For me, a honey harvest conjures up images of bucolic countryside life, of children nibbling secretly on fresh honeycomb in the garden whilst their parents call them in for dinner. It also reminds me of luxurious hotel breakfasts in tropical locations, where freshly harvested and deeply flavoursome honey seems to abound. So I was slightly surprised to be invited to a honey harvest in London.
But I quickly learn that urban beekeeping has become very much in vogue in the capital over recent years, with many rooftops becoming home to colonies of the important and endangered honeybee. Even Kew Gardens has created an exhibition in honour of the secret life of bees in their multi-sensory installation, The Hive.
With the number of honeybees in the UK rapidly declining, Hilton Bankside is only one of a number of iconic locations in London which has installed hives on their rooftop. The Bankside hives are gorgeously designed by big bee fan, Alex Monroe, in their rooftop meadow.
Each hive has been painted by Monroe to represent the British seasons, in calming pastels that are complimented by the wildflowers that have now sprung up around them, framed by the backdrop of the Shard and St Pauls.
Donning my beesuit nervously like an astronaut readying for lift-off, I am led to the hives by stockbroker-cum-beekeeper, Dale Gibson. The man behind artisan honey producer, Bermondsey Street Bees, Dale is a champion of responsible beekeeping and cares for many a London bee colony.
I learn about the fascinating life inside the hives which, I conclude, is a woman’s world. Female worker bees bite their good-for-nothing brothers’ wings off, the healthy queen proudly emits pheromones to reassure her 30,000 strong family that all is well and even the male drone who mates with the queen dies in the mating process once his use is over.
But, as Alex Monroe says, these bees also work incredibly hard with the queen laying 2,000 eggs every day and the workers producing honey, feeding the larvae and guarding the hive from dawn til dusk.
It makes every drop of honey seem precious when you realise that each worker bee makes just a twelfth of a teaspoon of honeymoon in her lifetime. So Dale, who extracts the very first harvest of honey from the Bankside hives since their installation, is incredibly careful to ensure that he does not waste a single drop.
After meeting the bees in their pretty hives and learning a little about their feminine-oriented way of life, I go down into the kitchens to watch the age-old process of raw honey extraction. Dale simply spins, cold filters and jars his honey, meaning that it tastes seriously good.
Tasting the freshly extracted honey is a dream. It is bursting with fruity and floral flavours, a world away from the shop-bought honey that I am used to.

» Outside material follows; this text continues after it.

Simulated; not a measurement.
{"formula": "La4Zr3O12", "space_group": "P1", "property": "point defect", "of": {"defect": "O vacancy", "site": ["O", "1a", 0.663, 0.4872, 0.1846]}, "method": {"name": "r²SCAN supercell at one k-point, searched from several starting structures in PBEsol, corrected for its size, and set against HSE06's band edges", "program": "VASP 6.6.1, with our DFT code for the band edges and the permittivity, and pydefect 0.10.1 for the correction", "known_error": "Seven anion vacancies' levels were 0.6 eV from measured ones on average; formation energies were 0.5 eV off for Schottky and Frenkel pairs, nearly all in halides, and a like calculation of neutral oxygen vacancies was 0.8 eV off."}, "notes": ["The remaining notes are on the crystal's structure and ground state.", "The gap in r²SCAN is typically 20 to 30% too narrow, by our tests."], "caution": "Some of these results are doubtful; see the notes after them.", "structure": {"cell": {"a": 6.622, "b": 6.635, "c": 6.638, "alpha": 98.03, "beta": 98.81, "gamma": 100.44}, "sites": [["La", "1a", 0, 0, 0], ["La", "1a", 0.0981, 0.2662, 0.5671], ["La", "1a", 0.4024, 0.788, 0.7201], ["La", "1a", 0.5629, 0.0938, 0.2636], ["Zr", "1a", 0.3245, 0.5352, 0.1561], ["Zr", "1a", 0.7177, 0.4068, 0.8758], ["Zr", "1a", 0.8445, 0.7008, 0.4631], ["O", "1a", 0.023, 0.3791, 0.9584], ["O", "1a", 0.1016, 0.9446, 0.6737], ["O", "1a", 0.1052, 0.5824, 0.4159], ["O", "1a", 0.275, 0.2513, 0.2676], ["O", "1a", 0.2855, 0.81, 0.0546], ["O", "1a", 0.3974, 0.4544, 0.8392], ["O", "1a", 0.5244, 0.7588, 0.4076], ["O", "1a", 0.6384, 0.0971, 0.9184], ["O", "1a", 0.663, 0.4872, 0.1846], ["O", "1a", 0.7522, 0.3183, 0.5696], ["O", "1a", 0.7701, 0.6994, 0.7692], ["O", "1a", 0.8801, 0.9529, 0.3097]], "relaxed_in": "r²SCAN", "starting_structure": "a guess, made by putting other elements into another crystal's structure, and relaxing or resizing it with learned potentials"}, "values": {"host_band_gap_eV": 5.47, "stable_charges": [2, 1, 0, -1, -2], "transition_levels": [{"charges": "+2/+1", "above_valence_band_eV": 4.04, "below_conduction_band_eV": 1.43}, {"charges": "+1/0", "above_valence_band_eV": 4.36, "below_conduction_band_eV": 1.11}, {"charges": "0/-1", "above_valence_band_eV": 4.62, "below_conduction_band_eV": 0.86}, {"charges": "-1/-2", "above_valence_band_eV": 5.23, "below_conduction_band_eV": 0.24}], "formation_energy_with_fermi_level_at_valence_band_top_eV": {"+2": -7.84, "+1": -3.79, "0": 0.57, "-1": 5.19, "-2": 10.41}, "formation_energy_with_fermi_level_in_mid_gap_eV": -2.36, "growth_for_these_energies": {"favours_the_defect": "most", "chemical_potentials_from_elements_at_0_K_eV": {"O": -5.8}, "in_equilibrium_with": ["the phases into which the crystal would decompose, in its place", "solid La₂O₃ from the Materials Project", "solid La₂Zr₂O₇ from the Materials Project", "solid Zr₃O from the Materials Project"]}, "opposite_growth": {"chemical_potentials_from_elements_at_0_K_eV": {"O": -1.1}, "in_equilibrium_with": ["the phases into which the crystal would decompose, in its place", "O₂ gas at 1000 K and 1 bar"], "adds_to_formation_energy_eV": 4.7}, "unpaired_electrons": {"+2": 0, "+1": 1, "0": 0, "-1": 1, "-2": 0}, "capture_of_a_carrier": {"charge_before": 1, "captures": "hole", "zero_phonon_line_eV": 4.04, "relaxation_energy_eV": 1.07, "mean_phonon_energy_meV": 48, "huang_rhys_factor": 22.0, "classical_barrier_to_nonradiative_capture_eV": 2.08, "emission_peak_if_radiative_eV": 2.98, "emission_width_at_300_K_eV": 0.62}}, "ground_state": {"method": "r²SCAN", "program": "our DFT code", "energy_above_hull_meV_per_atom": 65, "magnetic_order": "none"}, "notes_on_the_results": {"notes": ["Charges from +2 to −2 were calculated, in a supercell of 57 atoms whose images lie 9.5 Å apart. There, at one mean-value k-point, away from Γ, VASP relaxed 13 defect structures with PBEsol, and then, with r²SCAN, the best at each charge that the defect held. A relaxation stops, often at its first step in the second functional, once it is predicted to gain under 4 meV more in the first or 8 meV in the second, and that gain is counted. One that runs out of steps may have up to 50 meV left. The size correction (after Kumagai and Oba) uses a static permittivity of 22 to 30 by axis. Of three sites it is on the one that is lowest at a charge of +2, by 0.31 and 0.84 eV in PBEsol. Its other charges were started only there, and on another site its levels may differ. Of the twelve sites that O has, only three were calculated.", "Aligned by the mean electrostatic potential, HSE06's valence-band top lies 0.70 eV below r²SCAN's, and its conduction-band bottom 0.38 eV above r²SCAN's, whose gap is 4.39 eV with the supercell's settings. Unless it is said below, a deep level stays put while those edges move, so its depth changes by that edge's shift.", "At a charge of +2, its 3 nearest Zr (at first 2.15 to 2.30 Å away) move about 0.25 Å outwards, and its nearest O (at first 2.56 Å away) moves about 0.4 Å inwards. At a charge of +1, with one unpaired electron and 53% of the atoms' spin on two Zr, its 3 nearest Zr (at first 2.15 to 2.30 Å away) move about 0.15 Å outwards, and its nearest O (at first 2.56 Å away) moves about 0.25 Å inwards. At a charge of 0, its 3 nearest Zr (at first 2.15 to 2.30 Å away) move about 0.05 Å outwards, and its nearest O (at first 2.56 Å away) moves about 0.15 Å inwards. At a charge of −1, with one unpaired electron and 75% of the atoms' spin on two Zr and three La, its 3 nearest Zr (at first 2.15 to 2.30 Å away) move about 0.1 Å outwards, and its nearest O (at first 2.56 Å away) moves about 0.1 Å inwards. At a charge of −2, its 3 nearest Zr (at first 2.15 to 2.30 Å away) move about 0.05 Å inwards, and its nearest O (at first 2.56 Å away) moves about 0.05 Å inwards.", "These energies put the crystal 65 meV per atom above its competing phases of other formulas, so it is taken as level with them, which narrows the chemical potentials' range or fixes them.", "At a charge of +1 the defect can capture a hole from the valence-band top, which frees 4.04 eV. The atoms then move, by 3.1 amu^½ Å in mass-weighted distance, and give 1.07 eV to phonons, so the emission peaks at 2.98 eV. Of that relaxation, 0.37 eV is the correction for the cell's size, mostly for the ions' polarisation beyond it. The motion and its forces are only those within the cell. By the forces that set off that motion, the phonons' mean energy is 48 meV, and so the Huang–Rhys factor is 22. That makes the band 0.53 eV wide at half its height in the cold, and 0.62 eV at 300 K. The two states' parabolas cross 2.1 eV up, which is the classical barrier to capture without light. Any error in HSE06's gap passes into these energies. Stiff modes rule the phonons' mean energy, so the Huang–Rhys factor is a lower bound. The hole is taken from its band's edge, though by this method it first traps itself in this crystal, by 1.03 eV, which would lower the zero-phonon line by as much. In our tests in GaN, this method's emission peaks were 0.15 to 0.9 eV too low.", "Much of the conduction-band bottom lies on La, whose 4f levels r²SCAN misplaces, so the defect's levels are less sure than usual. That near the conduction-band bottom, and at so high a charge, (−1/−2) may not lie in the gap at all, given the error of the correction for the cell's size.", "O₂ is taken as no richer than at 1000 K and 1 bar, and all else is at 0 K. With the Fermi level less than 3.92 eV above the valence-band top, or less than 0.29 eV below the conduction-band bottom, its energy is below zero, so it would form until it had pushed the Fermi level back. No growth is in equilibrium with so unstable a crystal. Its own atoms' chemical potentials are on average 0.06 eV higher than those that are used, and one element's may be many times that, which would shift the formation energies, but not the levels.", "The level (−1/−2) lies inside r²SCAN's own conduction band, and would leave the gap if it moved with that edge to HSE06's. By this method, the last electron at a charge of −2 is bound hardly more deeply, if at all, than one that traps itself in the perfect crystal, which gains 0.66 eV with its self-interaction avoided. So it may belong or pass to the host, and that charge may not be stable. HSE06 often makes so wide a gap too narrow, by a few tenths of an eV or, in the widest, by over 2 eV, so levels may lie further from one edge or both than is given, and one just inside the true gap may be missed. The edges' error also passes into the formation energies of charged states, and of those with a shallow or localised carrier.", "The remaining notes are on the crystal's structure and ground state.", "Another structure of this formula, one built by analogy with a form of Y₄Zr₃O₁₂, in space group P-1, lies 24 meV per atom below the crystal."]}, "run_times": {"this_property": ["Our DFT code, r²SCAN single point (19 atoms, 36 k-points): 22 s on 4 vCPUs (AMD EPYC).", "Our DFT code, HSE06 single point with band energies (19 atoms, 3×3×3 k-mesh, bands at 6 k-points): 2.9 min on 16 vCPUs (AMD EPYC).", "Our DFT code, r²SCAN single point with band energies (19 atoms, 75 k-points, bands at 4 k-points): 12 s on 16 vCPUs (AMD EPYC).", "Our DFT code, r²SCAN DFPT Γ-point phonons, permittivity and Born charges with their ground state (19 atoms, 36 k-points, further k-points of its own for the field's response): 81 s on 16 vCPUs (AMD EPYC).", "pydefect, finite-size charge corrections, 17 runs: 2 to 3 s each on 4 vCPUs (AMD EPYC), summing to 43 s.", "Its runs, timed or not, include those on the perfect crystal, and any on an element, but not those behind its hull of competing phases."]}}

With honey so delicious being produced right on our doorstep, it is exciting to think that beekeeping is becoming so popular. But Dale warns that London’s open spaces are diminishing and that the increase in the number of hives in the capital is putting pressure on the bees as they all compete for the same bee-friendly plants. Many of London’s beekeepers, like Dale, are campaigning to increase the number of bee-friendly plants around London and to promote the safe and careful keeping of bees in the right conditions.
Impressed by the fun design of the hives and of course the heavenly taste of that honey, I leave dreaming of creating my own rooftop bee garden and of a future where London’s green spaces continue to provide for our feminist friends, the bees.
The hives can be found at Hilton Bankside in London and you can try the honey at the hotel’s restaurant, the OXBO Bankside.